**Task description:** Each entry below needs to be retyped exactly as given.

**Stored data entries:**
Computed values

HSE gives the (11-20) surface plane of Ca2TeCl2 [P-3m1, trigonal] (slab thickness = 9.0 Å) an electron affinity of 1.84 eV.
DD-RSH-CAM predicts that Sr2VN3 [C2/c, monoclinic] has a calculated largest gap near EF of 3.120 eV and a calculated gap between the highest occupied and lowest unoccupied levels of 3.120 eV.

Computed values

## wolframite-type MnMoO$_4$
r2SCAN+U results
volume: 11.4 Å³ per atom
experimental value: MnMoO4 (C2/m): volume 14.23 Å³/atom (diffraction)

## chalcopyrite CuBS$_2$
AMSET without the carriers' screening of phonons (r2SCAN's bands fitted to HSE06's, with spin-orbit coupling) results
mobility of holes at 600 K by AMSET: 33 cm²/(V s)
peak power factor with holes at 600 K by AMSET: 38.0 μW/(cm K²)
Seebeck coefficient with 10¹⁹ holes per cm³ at 600 K by AMSET: 497 μV/K
peak figure of merit with holes at 600 K for an assumed lattice: 0.94
mobility of holes at 600 K by AMSET along the second-best axis: 33 cm²/(V s)
rate at which polar phonons scatter holes in the pure crystal at 600 K: 43.2 per ps

## NiAlTeO$_6$ (space group Pc, #7)
r2SCAN+U results
shear modulus: 104 GPa
Young's modulus: 266 GPa

## LaScSi$_3$ (space group Cmcm, #63)
DFT (r2SCAN) results
formation energy: -0.72 eV per atom

## Ba3TiTa4O15 (space group Pc)
DFT (r2SCAN) results
density: 7.50 g/cm³
energy above competing phases: 7 meV/atom
cohesive energy: 7.01 eV/atom

## ilmenite-type CuVO$_3$ (space group R$\bar{3}$, #148), temperature: 300, bands: hse06, doping: 19
Boltzmann transport at a constant relaxation time (r2SCAN's bands fitted to HSE06's, with spin-orbit coupling) results
Seebeck coefficient with 10¹⁹ holes per cm³ at 300 K from the bands alone: 628 μV/K
conductivity mass with 10¹⁹ holes per cm³ at 300 K: 4.31 mₑ
complexity factor with 10¹⁹ holes per cm³ at 300 K: 5.3
peak power factor with holes at 300 K for 10 fs: 34.7 μW/(cm K²)
peak power factor with holes at 300 K for 10 fs along the best axis: 35.7 μW/(cm K²)
ratio of the best axis's peak power factor with holes at 300 K to the worst axis's at that doping: 1.1

## AuHg (space group P6$_3$/mmc, #194)
DFT (r2SCAN) results
net magnetic moment: 0.00 μB per atom

## Mg$_4$MnTe$_4$Se (space group I$\bar{4}$, #82)
hybrid DFT (HSE06) results
highest vibration at Γ, without the longitudinal shift, in HSE06: 282 cm⁻¹
strength of the strongest infrared line in HSE06: 747 km/mol per formula unit
strength per volume of all the infrared lines in HSE06: 7.88 km/mol per Å³
share of the strongest infrared line in the strength of all, in HSE06: 30 %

**Solution below:**
Computed values

HSE gives the (11-20) surface plane of Ca2TeCl2 [P-3m1, trigonal] (slab thickness = 9.0 Å) an electron affinity of 1.84 eV.
DD-RSH-CAM predicts that Sr2VN3 [C2/c, monoclinic] has a calculated largest gap near EF of 3.120 eV and a calculated gap between the highest occupied and lowest unoccupied levels of 3.120 eV.

Computed values

## wolframite-type MnMoO$_4$
r2SCAN+U results
volume: 11.4 Å³ per atom
experimental value: MnMoO4 (C2/m): volume 14.23 Å³/atom (diffraction)

## chalcopyrite CuBS$_2$
AMSET without the carriers' screening of phonons (r2SCAN's bands fitted to HSE06's, with spin-orbit coupling) results
mobility of holes at 600 K by AMSET: 33 cm²/(V s)
peak power factor with holes at 600 K by AMSET: 38.0 μW/(cm K²)
Seebeck coefficient with 10¹⁹ holes per cm³ at 600 K by AMSET: 497 μV/K
peak figure of merit with holes at 600 K for an assumed lattice: 0.94
mobility of holes at 600 K by AMSET along the second-best axis: 33 cm²/(V s)
rate at which polar phonons scatter holes in the pure crystal at 600 K: 43.2 per ps

## NiAlTeO$_6$ (space group Pc, #7)
r2SCAN+U results
shear modulus: 104 GPa
Young's modulus: 266 GPa

## LaScSi$_3$ (space group Cmcm, #63)
DFT (r2SCAN) results
formation energy: -0.72 eV per atom

## Ba3TiTa4O15 (space group Pc)
DFT (r2SCAN) results
density: 7.50 g/cm³
energy above competing phases: 7 meV/atom
cohesive energy: 7.01 eV/atom

## ilmenite-type CuVO$_3$ (space group R$\bar{3}$, #148), temperature: 300, bands: hse06, doping: 19
Boltzmann transport at a constant relaxation time (r2SCAN's bands fitted to HSE06's, with spin-orbit coupling) results
Seebeck coefficient with 10¹⁹ holes per cm³ at 300 K from the bands alone: 628 μV/K
conductivity mass with 10¹⁹ holes per cm³ at 300 K: 4.31 mₑ
complexity factor with 10¹⁹ holes per cm³ at 300 K: 5.3
peak power factor with holes at 300 K for 10 fs: 34.7 μW/(cm K²)
peak power factor with holes at 300 K for 10 fs along the best axis: 35.7 μW/(cm K²)
ratio of the best axis's peak power factor with holes at 300 K to the worst axis's at that doping: 1.1

## AuHg (space group P6$_3$/mmc, #194)
DFT (r2SCAN) results
net magnetic moment: 0.00 μB per atom

## Mg$_4$MnTe$_4$Se (space group I$\bar{4}$, #82)
hybrid DFT (HSE06) results
highest vibration at Γ, without the longitudinal shift, in HSE06: 282 cm⁻¹
strength of the strongest infrared line in HSE06: 747 km/mol per formula unit
strength per volume of all the infrared lines in HSE06: 7.88 km/mol per Å³
share of the strongest infrared line in the strength of all, in HSE06: 30 %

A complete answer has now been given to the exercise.